“Elzic’s Farewell” is a West Virginia fiddle tune in A Dorian — the modal minor key that gives it the haunting, unresolved quality characteristic of the deepest pieces in the Appalachian old-time tradition. “Elzic” is a phonetic corruption of the surname Elswick, whose final “w” is silent, and the tune traces to Harvey G. Elswick (1838–1915) of Pike County, Kentucky, who moved to Kanawha County, West Virginia, in 1875. The most documented account holds that Elswick composed the melody in April 1889 when his dying mother asked him to “play his fiddle for her once more before she died” — the farewell of the title is a son’s farewell to his mother, not a soldier’s departure, though a later folk embellishment placed the tune in a Civil War context. Elswick is buried at Elswick Cemetery in Quick, Kanawha County.
The canonical old-time recordings come from Clay County, West Virginia: French Carpenter (1899–1965) passed the tune to Wilson Douglas (1922–1999), and both have recordings in wide circulation among players sourcing Appalachian tradition from primary carriers. The A Dorian mode means that even pickers who know the melody face a harmonic environment that can catch an inattentive backup player; the neutral third degree that hovers between C and C♯ is the defining sound of the piece.

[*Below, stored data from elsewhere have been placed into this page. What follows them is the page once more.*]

Simulation summary

Sb1 Sn1 V3 W13 (I4mm, no. 107) / r2SCAN / heat of formation 0.05 eV per atom
Bi1 O1 Ti2 (Cmcm, no. 63) / r2SCAN / heat of formation -1.42 eV per atom
Ni1 Sc1 Si2 (Cmcm, no. 63) / r2SCAN / heat of formation -0.77 eV per atom
trithallium phosphate (Tl3PO4) (P63, no. 173) / r2SCAN+rVV10 / heat of formation -1.70 eV per atom
Ba1 O7 Pb2 Ti2 (Imm2, no. 44) / r2SCAN / heat of formation -2.65 eV per atom
Cu1 Li3 S2 (Ibam, no. 72) / HSE06 / heat of formation -1.18 eV per atom
Hf12Ti35Si (Amm2) / r2SCAN / heat of formation 0.00 eV per atom
Ca7BeMn8Te8O48 (P3) / HSE06 / heat of formation -1.77 eV per atom
Nb1 Rb1 Se2 (P63/mmc, no. 194) / r2SCAN+rVV10 / heat of formation -1.16 eV per atom
Au3 Ni1 Pb4 Sc4 (P63mc, no. 186) / r2SCAN / heat of formation -0.53 eV per atom
Li1 Si1 Zn1 (P-6m2, no. 187) / r2SCAN / heat of formation -0.20 eV per atom
Co1 Nb1 Ru1 (P63/mmc, no. 194) / r2SCAN / heat of formation -0.17 eV per atom
Nd4 O7 Se3 Si2 (I41/amd, no. 141) / r2SCAN / heat of formation -3.09 eV per atom
lead hafnium oxide (PbHfO3) (R-3c, no. 167) / r2SCAN+U / heat of formation -2.84 eV per atom
Li4 O5 W1 (I4, no. 79) / r2SCAN / heat of formation -2.37 eV per atom
Ca1 Cd1 Ge2 N4 (I-4, no. 82) / r2SCAN / heat of formation -0.41 eV per atom
BaCu3MnN3 (P-6m2) / r2SCAN / heat of formation -0.10 eV per atom
Te4 Ti1 (P4/mcc, no. 124) / r2SCAN / heat of formation -0.46 eV per atom
Cs1 N4 Zr3 (R-3m, no. 166) / r2SCAN / heat of formation -1.53 eV per atom
Ca8 Cu7 F32 Pb1 (Cmmm, no. 65) / r2SCAN+U / heat of formation -3.10 eV per atom
As4 Co1 Fe1 (P2/m, no. 10) / r2SCAN / heat of formation -0.21 eV per atom
magnesium telluride (MgTe) (Fm-3m, no. 225) / r2SCAN+rVV10 / heat of formation -0.99 eV per atom [observed: MgTe (wurtzite, P63mc): formation enthalpy -209.3 kJ/mol, or -1.085 eV/atom (298 K)]
ordered Ba2Hf0.5Ti0.5Se2S2 (Cmmm, no. 65) / r2SCAN / heat of formation -2.13 eV per atom
Cd1 O8 P2 Sr2 (R-3m, no. 166) / r2SCAN / heat of formation -2.75 eV per atom
Fe2 Mo1 O9 Sr3 (C2/m, no. 12) / r2SCAN+U / heat of formation -2.52 eV per atom
ordered GeTe0.5Se0.5 (R3m, no. 160) / HSEsol / heat of formation -0.12 eV per atom
Ni21OsO22 (P-1) / r2SCAN+U / heat of formation -1.12 eV per atom
Ba3 Fe1 O12 W2 (C2/c, no. 15) / r2SCAN+U / heat of formation -2.43 eV per atom
Cr1 O14 Zn13 (P1, no. 1) / PBEsol / heat of formation -1.43 eV per atom
dibarium titanate (Ba2TiO4) (Fmm2, no. 42) / HSE06 / heat of formation -3.09 eV per atom [observed: Ba2TiO4 (P21/c): formation enthalpy -2243 kJ/mol, or -3.321 eV per atom]
C5 Ca2 Mg1 Mn2 N10 (C2/m, no. 12) / r2SCANh / heat of formation -0.69 eV per atom
Ir1 Pt2 (P-3m1, no. 164) / r2SCAN / heat of formation 0.06 eV per atom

Fletcher Bright and Bill Evans recorded the featured version for Songs That Are Mostly Older Than Us (2016), a duo record sitting at the intersection of bluegrass precision and old-time repertoire. Bright’s fiddle and Evans’s mandolin bring the A Dorian melody into relief without over-smoothing the modal character, and the recording is a useful reference for pickers approaching the tune from a bluegrass rather than old-time starting point.